For the past three days, I have attended an intensive all day workshop. I’ve listened to the teachings of a scholarly intuitive, a man who has spent a lifetime devoted to the spiritual path. I’ve been fascinated, inspired, overwhelmed at times, and secure in the knowledge that I am only absorbing bits and pieces of the tremendous story of man and God that he has woven so beautifully. While I will not remember much of it (and he has assured us that we will not), the overall message has been simple: we are not separate from God.
As I write this, I am recalling the words of Maya Angelou, the writer and poet, who said, “I’ve learned that people will forget what you said, people will forget what you did, but people will never forget how you made them feel.” The hours of history, metaphysics, religious concepts, and inspiration all boil down to that. And how I feel is peaceful and joyful, as if everything is going to be all right, no matter how things may look at any given time. I’ve had a glimpse of a very big picture, and it has made me feel safe.
Two more days of the workshop, and I will say au revoir to Sedona on Tuesday, but not goodbye, for this is my home now. Some people are called to places on this earth for reasons that are not clear, but right. Some are born in the “right” place, never leave, and never want to leave. Some find their way, and know when they have arrived. Some have lived there in a former life and are drawn back because life was good and happy. The earth knows you when you come home.

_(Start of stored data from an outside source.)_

Crystal, Space group, System, Method, Remark, Result, experiment
trigonal BaSr2ZnSi2O8, "P-3m1, no. 164", (11-20)-plane biaxial strain: -2.25%, r2SCAN, -, lowest q = 0 optical phonon frequency ν_opt (minus sign if imaginary) 25.84 cm^-1; average high-frequency dielectric constant 3.286; directionally averaged long-wavelength refractive index 1.813, -
Ba2Pd, I4/mmm, -, HSE06, -, bulk elastic modulus 18 GPa, -
Mg4SnSe5, Immm, -, PET-OMAD-S (machine-learned potential), -, formation energy -1.07 eV atom⁻¹, -
monoclinic Cd6S5Te, "Cm, no. 8", -, vdW-DF2, doubtful: it includes the strain energy of another functional's geometry, formation energy -0.64 eV atom⁻¹, -
trigonal Pb2SnSSe2, "P-3m1, no. 164", -, vdW-DF2, -, mean atomic volume 31.5 Å³/atom, -
monoclinic LaMg2Zn2, "C2/m, no. 12", -, HSE06, doubtful: it relaxed to a cell whose proportions differ from the given one's by over 8%, lowest q = 0 optical phonon frequency ν_opt (minus sign if imaginary) 90.90 cm^-1, -
CsK3Au2Sb2, Pm, -, r2SCAN, -, lowest q = 0 optical phonon frequency ν_opt (minus sign if imaginary) 34.74 cm^-1, -
orthorhombic Ba2CuNiGe6, "Amm2, no. 38", -, HISS+SOC, -, calculated band gap 0.00 eV, -
orthorhombic Sr2CdSb2, "Cmc2_1, no. 36", -, HSE06, -, calculated band gap 1.24 eV, -
tetragonal CaCo2SiGe, "I4mm, no. 107", -, PBEsol, -, elastic stiffness constant C33 173.9 GPa; elastic stiffness constant C44 82.18 GPa; direction-averaged Drude plasma frequency 3.883 eV; free-carrier plasma energy in the ab plane 3.469 eV; Drude plasma energy ħω_p along the c axis 4.601 eV; direction-averaged ρλ 16.03 10⁻¹⁶ Ω m², -
orthorhombic SiGeCl4, "Pmn2_1, no. 31", (100)-plane biaxial strain: +3%, HSE06+D3, -, calculated minimum vertical band gap 2.995 eV; strain energy E_s 1.340 meV atom⁻¹; mean in-plane normal stress in the tension-positive convention 0.292 GPa, -
tetragonal VIr2Zn, "P4/mmm, no. 123", 4 GPa, PBEsol, -, mean atomic volume 13.3 Å³/atom, -
tetragonal VPd2Zn, "P4/mmm, no. 123", -, HSE06, -, lowest q = 0 optical phonon frequency ν_opt (minus sign if imaginary) 103.3 cm^-1, -
tetragonal YIn4N5, "I-4m2, no. 119", -, PET-OMat-S (machine-learned potential), -, formation energy -0.27 eV atom⁻¹, -
monoclinic Ag2ZnSiO4, "Pc, no. 7", (001)-plane biaxial strain: +3%, PBEsol, -, mean atomic volume 13.0 Å³/atom, unstrained Ag2ZnSiO4 (Pc): volume = 12.98 Å³/atom (diffraction)
hcp Pd, P63/mmc, -, SG4, -, mean atomic volume 14.6 Å³/atom, Pd (Fm-3m): volume = 14.71 Å³/atom (diffraction)
tetragonal MgZn4SSe4, "I-4m2, no. 119", -2% uniaxial strain parallel to [001], LDA, -, strain energy E_s 1.277 meV atom⁻¹; σ_uniaxial (tensile > 0) -0.895 GPa, -
tetragonal TaNbCo2Si2, "P-4m2, no. 115", (001)-plane biaxial strain: -1.5%, MACE-MPA-0 (machine-learned potential), -, strain energy E_s 6.450 meV atom⁻¹; mean in-plane normal stress in the tension-positive convention -4.541 GPa, -
Al5P2AsN2, I-4m2, at 1.5 GPa, HSE06, -, calculated minimum vertical band gap 2.498 eV, -
tetragonal TaV2Mo5, "I4/mmm, no. 139", -, PBEsol, -, lowest q = 0 optical phonon frequency ν_opt (minus sign if imaginary) 159.3 cm^-1; phonon-limited basal-plane resistivity at room temperature 4.862 uOhm cm; phonon-limited electrical resistivity ρ_c at room temperature 4.914 uOhm cm; electron-phonon coupling parameter 0.257; electron mean free path (EMFP) at room temperature 15.87 nm, -
tetragonal Hf3Rh2Pt, "P4/mmm, no. 123", -, PBEsol, -, formation energy -0.85 eV atom⁻¹, -
cubic W, "Pm-3n, no. 223", "biaxially strained by +1.5% in the (001) plane, cell otherwise fixed", AM05, -, density of electronic states g(E) within roughly 0.2 eV on either side of the Fermi level 0.310 states/eV per atom; strain energy E_s 17.17 meV atom⁻¹; mean in-plane normal stress in the tension-positive convention 11.42 GPa, -
hexagonal Sc2TeS, "P6_3/mmc, no. 194", -, r2SCAN, -, volumetric mass density 4.925 g/cc; nearest-neighbor distance averaged over all atoms 2.681 Å; lattice parameter a 3.851 Å; c-axis length 13.10 Å; average of the 3 shortest interatomic distances from the Sc site 2.588 Å, -
Zn3S2Te, P3m1, -1.5% biaxial strain in the (0001) plane, PBEsol on HSE06 bands + spin-orbit coupling, -, electron mobility averaged over all directions at room temperature 451.0 cm²/Vs; mean electron mobility in the plane of strain at room temperature 426.5 cm²/Vs; out-of-plane electron mobility at room temperature under in-plane strain 499.9 cm²/Vs; p-type carrier mobility at room temperature (orientational average) 115.4 cm²/Vs; average hole mobility in the strained plane at room temperature 172.2 cm²/Vs; mobility of holes along the normal to the strained plane at room temperature 1.778 cm²/Vs, -
monoclinic Sr5Te3SSe, "Cm, no. 8", -, HSE06, doubtful: it includes the strain energy of another functional's geometry, mixing energy relative to Sr5S4Se and Sr5Te4Se in the C2/m structure 23.16 meV atom⁻¹, -
trigonal InAl3P4, "P3m1, no. 156", -, RPA@r²SCAN, -, formation energy -0.67 eV atom⁻¹, -
Cd3HgSSe3, Amm2, -, LDA, -, isotropic shear modulus μ (Hill approximation) 13.93 GPa; E_Hill 39.08 GPa; ν_VRH 0.403; longitudinal wave speed c_L in a polycrystal 3.660 km/s; transverse elastic wave velocity in the polycrystal 1.476 km/s; elastic Debye temperature θ_D 167.6 K, -
monoclinic LiGaSTe, "Cc, no. 9", -, r²SCAN+D3(BJ)-ATM, -, average high-frequency dielectric constant 5.806; directionally averaged long-wavelength refractive index 2.410, -
In3Ga2AlSb6, C222, -, GW (G0W0@r²SCAN), -, calculated minimum vertical band gap 0.630 eV, -
trigonal Ta2Ru, "P-3m1, no. 164", -, SCAN, -, formation energy -0.37 eV atom⁻¹, -
tetragonal V2Te, "P4/nmm, no. 129", -, vdW-DF3-opt2, -, formation energy -0.14 eV atom⁻¹, -
rhombohedral Cs3Sc2AlSb3H3, "R3, no. 146", -, LDA, -, electron band mass 1.02 m₀, -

I have lived most of this life on the East Coast of the United States. The connection to Sedona came as I was nearing completion of my book, The Messenger. It was also right after my husband Bill passed over, six years ago. Did he send me here to be healed? Perhaps. Did he lead me to the shaman who pulled grief out of me? I like to think so. But I have come to the peaceful conclusion that I do not have to know everything. I do believe that no matter what is happening at any given time, there is a Divine Order to things and all is well. I know that my second book is to be written here, where the energy is full of light. It doesn’t matter how I know or why I know. I just know how it makes me feel.